OPEC: Market Moving in Right Direction
OPEC: Market Moving in Right Direction

OPEC ministers gathering in Vienna for the group’s biannual meeting said the oil market is moving in the right direction, as a supply glut appears to be dissipating.

“From the beginning of the year until now, the market has been correcting itself upward,” UAE Oil Minister Suhail al Mazrouei told reporters in Vienna. “The market will fix itself to a price that is fair to the consumers and to the producers.”

Those comments, echoed by his Nigerian counterpart, suggest renewed optimism among producers after oil prices rose more than 85% in New York since touching a 12-year low in February, Bloomberg reported.

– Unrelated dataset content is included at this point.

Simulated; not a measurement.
{"series": "Ions by the loss of Cl from MCl2(dmae), in the gas", "what_changes": "the central atom, M", "about": "These values are gathered from the members' own records, and the series may have further members that aren't given here. A pair of members is compared in the methods that have both. The methods disagree on it if two put it in opposite orders, each by more than any stated margin, and it's otherwise too close to tell if one is within that margin. Signs are counted likewise. A percentage is null where the mean size is within the margin. Agreement between methods doesn't show that they're right.", "quantities": [{"quantity": "the threshold at 0 K of dissociative attachment, with the electron on what is lost, in eV", "methods_and_checks": ["A threshold is the least energy that an electron has to bring for the parts at rest, with no barrier or resonance calculated, and a negative one means that the step gives out energy. Single points in PySCF, in a triple-zeta basis with diffuse functions (quadruple zeta for CCSD(T)), on ωB97X-D3(BJ) structures, with a shared spin–orbit shift and, unless the value is vertical, zero-point energy. A member may never have been made. Thresholds of attachment aren't checked against measurements."], "members": [{"member": "e⁻ + AlCl2(dmae) → AlCl(dmae) + Cl⁻", "ωB97M-V": 1.95, "PBE0-D3(BJ)": 1.76, "r²SCAN-D4": 1.74, "B2GP-PLYP-D3(BJ)": 1.88}, {"member": "e⁻ + GaCl2(dmae) → GaCl(dmae) + Cl⁻", "ωB97M-V": 0.98, "PBE0-D3(BJ)": 0.97, "r²SCAN-D4": 0.91, "B2GP-PLYP-D3(BJ)": 1.06}, {"member": "e⁻ + InCl2(dmae) → InCl(dmae) + Cl⁻", "ωB97M-V": 0.5, "PBE0-D3(BJ)": 0.46, "r²SCAN-D4": 0.39, "B2GP-PLYP-D3(BJ)": 0.52}], "agreement": {"margin": 0.05, "all methods": {"on_each_member's_sign": {"agree": 3, "disagree": 0}, "on_each_pair's_order": {"agree": 3, "disagree": 0}}, "PBE0-D3(BJ) against ωB97M-V": {"on_each_member's_sign": {"agree": 3, "disagree": 0}, "on_each_pair's_order": {"agree": 3, "disagree": 0}, "mean_difference": -0.08, "mean_absolute_difference_as_percent_of_the_mean_size": 7.0, "mean_absolute_difference_in_changes_between_members_as_percent_of_their_mean_size": 12.4}, "r²SCAN-D4 against ωB97M-V": {"on_each_member's_sign": {"agree": 3, "disagree": 0}, "on_each_pair's_order": {"agree": 3, "disagree": 0}, "mean_difference": -0.13, "mean_absolute_difference_as_percent_of_the_mean_size": 11.4, "mean_absolute_difference_in_changes_between_members_as_percent_of_their_mean_size": 9.7}, "B2GP-PLYP-D3(BJ) against ωB97M-V": {"on_each_member's_sign": {"agree": 3, "disagree": 0}, "on_each_pair's_order": {"agree": 3, "disagree": 0}, "mean_difference": 0.01, "mean_absolute_difference_as_percent_of_the_mean_size": 5.0, "mean_absolute_difference_in_changes_between_members_as_percent_of_their_mean_size": 10.3}}}, {"quantity": "the threshold at 0 K of dissociative ionisation, in eV", "methods_and_checks": ["A threshold is the least energy that an electron has to bring for the parts at rest, with no barrier or resonance calculated, and a negative one means that the step gives out energy. Single points in PySCF, in a triple-zeta basis with diffuse functions (quadruple zeta for CCSD(T)), on ωB97X-D3(BJ) structures, with a shared spin–orbit shift and, unless the value is vertical, zero-point energy. A member may never have been made. The check that follows covers only the members that are marked as within it. On 16 measured thresholds of dissociative ionisation (of halomethanes, three hydrides and three carbonyls), ωB97M-V is off by a mean of 0.25 eV (2.1%), which passes the limit of 3% that was set beforehand, as do its trends."], "members": [{"member": "e⁻ + AlCl2(dmae) → AlCl(dmae)⁺ + Cl + 2 e⁻", "ωB97M-V": 10.99, "PBE0-D3(BJ)": 10.94, "r²SCAN-D4": 11.01, "B2GP-PLYP-D3(BJ)": 10.91}, {"member": "e⁻ + GaCl2(dmae) → GaCl(dmae)⁺ + Cl + 2 e⁻", "ωB97M-V": 10.65, "PBE0-D3(BJ)": 10.58, "r²SCAN-D4": 10.66, "B2GP-PLYP-D3(BJ)": 10.58}, {"member": "e⁻ + InCl2(dmae) → InCl(dmae)⁺ + Cl + 2 e⁻", "ωB97M-V": 10.6, "PBE0-D3(BJ)": 10.49, "r²SCAN-D4": 10.56, "B2GP-PLYP-D3(BJ)": 10.5}], "agreement": {"margin": 0.05, "all methods": {"on_each_member's_sign": {"agree": 3, "disagree": 0}, "on_each_pair's_order": {"agree": 2, "disagree": 0, "too_close_to_tell": 1}}, "PBE0-D3(BJ) against ωB97M-V": {"on_each_member's_sign": {"agree": 3, "disagree": 0}, "on_each_pair's_order": {"agree": 2, "disagree": 0, "too_close_to_tell": 1}, "mean_difference": -0.0767, "mean_absolute_difference_as_percent_of_the_mean_size": 0.7, "mean_absolute_difference_in_changes_between_members_as_percent_of_their_mean_size": 15.4}, "r²SCAN-D4 against ωB97M-V": {"on_each_member's_sign": {"agree": 3, "disagree": 0}, "on_each_pair's_order": {"agree": 2, "disagree": 0, "too_close_to_tell": 1}, "mean_difference": -0.00333, "mean_absolute_difference_as_percent_of_the_mean_size": 0.2, "mean_absolute_difference_in_changes_between_members_as_percent_of_their_mean_size": 15.4}, "B2GP-PLYP-D3(BJ) against ωB97M-V": {"on_each_member's_sign": {"agree": 3, "disagree": 0}, "on_each_pair's_order": {"agree": 2, "disagree": 0, "too_close_to_tell": 1}, "mean_difference": -0.0833, "mean_absolute_difference_as_percent_of_the_mean_size": 0.8, "mean_absolute_difference_in_changes_between_members_as_percent_of_their_mean_size": 7.7}}}, {"quantity": "the threshold at 0 K of dissociative attachment, with the electron on what remains, in eV", "methods_and_checks": ["A threshold is the least energy that an electron has to bring for the parts at rest, with no barrier or resonance calculated, and a negative one means that the step gives out energy. Single points in PySCF, in a triple-zeta basis with diffuse functions (quadruple zeta for CCSD(T)), on ωB97X-D3(BJ) structures, with a shared spin–orbit shift and, unless the value is vertical, zero-point energy. A member may never have been made. Thresholds of attachment aren't checked against measurements."], "members": [{"member": "e⁻ + AlCl2(dmae) → AlCl(dmae)⁻ + Cl", "ωB97M-V": 4.33, "PBE0-D3(BJ)": 4.33, "r²SCAN-D4": 4.46, "B2GP-PLYP-D3(BJ)": 4.44}, {"member": "e⁻ + GaCl2(dmae) → GaCl(dmae)⁻ + Cl", "ωB97M-V": 2.53, "PBE0-D3(BJ)": 2.61, "r²SCAN-D4": 2.64, "B2GP-PLYP-D3(BJ)": 2.67}, {"member": "e⁻ + InCl2(dmae) → InCl(dmae)⁻ + Cl", "ωB97M-V": 1.68, "PBE0-D3(BJ)": 1.67, "r²SCAN-D4": 1.68, "B2GP-PLYP-D3(BJ)": 1.63}], "agreement": {"margin": 0.05, "all methods": {"on_each_member's_sign": {"agree": 3, "disagree": 0}, "on_each_pair's_order": {"agree": 3, "disagree": 0}}, "PBE0-D3(BJ) against ωB97M-V": {"on_each_member's_sign": {"agree": 3, "disagree": 0}, "on_each_pair's_order": {"agree": 3, "disagree": 0}, "mean_difference": 0.0233, "mean_absolute_difference_as_percent_of_the_mean_size": 1.1, "mean_absolute_difference_in_changes_between_members_as_percent_of_their_mean_size": 3.4}, "r²SCAN-D4 against ωB97M-V": {"on_each_member's_sign": {"agree": 3, "disagree": 0}, "on_each_pair's_order": {"agree": 3, "disagree": 0}, "mean_difference": 0.08, "mean_absolute_difference_as_percent_of_the_mean_size": 2.8, "mean_absolute_difference_in_changes_between_members_as_percent_of_their_mean_size": 4.9}, "B2GP-PLYP-D3(BJ) against ωB97M-V": {"on_each_member's_sign": {"agree": 3, "disagree": 0}, "on_each_pair's_order": {"agree": 3, "disagree": 0}, "mean_difference": 0.0667, "mean_absolute_difference_as_percent_of_the_mean_size": 3.5, "mean_absolute_difference_in_changes_between_members_as_percent_of_their_mean_size": 7.2}}}]}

There are still signs of division in the group, with Venezuelan Energy Minister Eulogio Del Pino saying on Wednesday the price recovery had more to do with unexpected supply disruptions than a successful OPEC strategy.

While Del Pino lamented the failure of the freeze agreement, which Saudi Arabia blocked because Iran refused to participate, he said unplanned disruptions in Canada, Nigeria and Kuwait had effectively capped crude production.

“If you take into account what happened in the last three or four months,” there has been a “de facto” freeze, Del Pino told reporters in Vienna on Wednesday. "More than 3 million barrels of daily production are out of the market."

"I think the market trends are better now” and the sense of urgency that spurred producers to mull an agreement to freeze production in April has dissipated, Emmanuel Ibe Kachikwu, Nigeria’s minister of state for petroleum resources, told reporters in Vienna.

While prices are moving “in the right direction, I think it needs more acceleration of the pace,” he said.

After two and a half years of oversupply, oil traders also see signs supply and demand are getting close to being in balance.

The IEA forecasts oil demand will increase this year by 1.2 million barrels a day, while Dunand said growth is likely to top 1.5 million, perhaps rising as high as 1.8 million.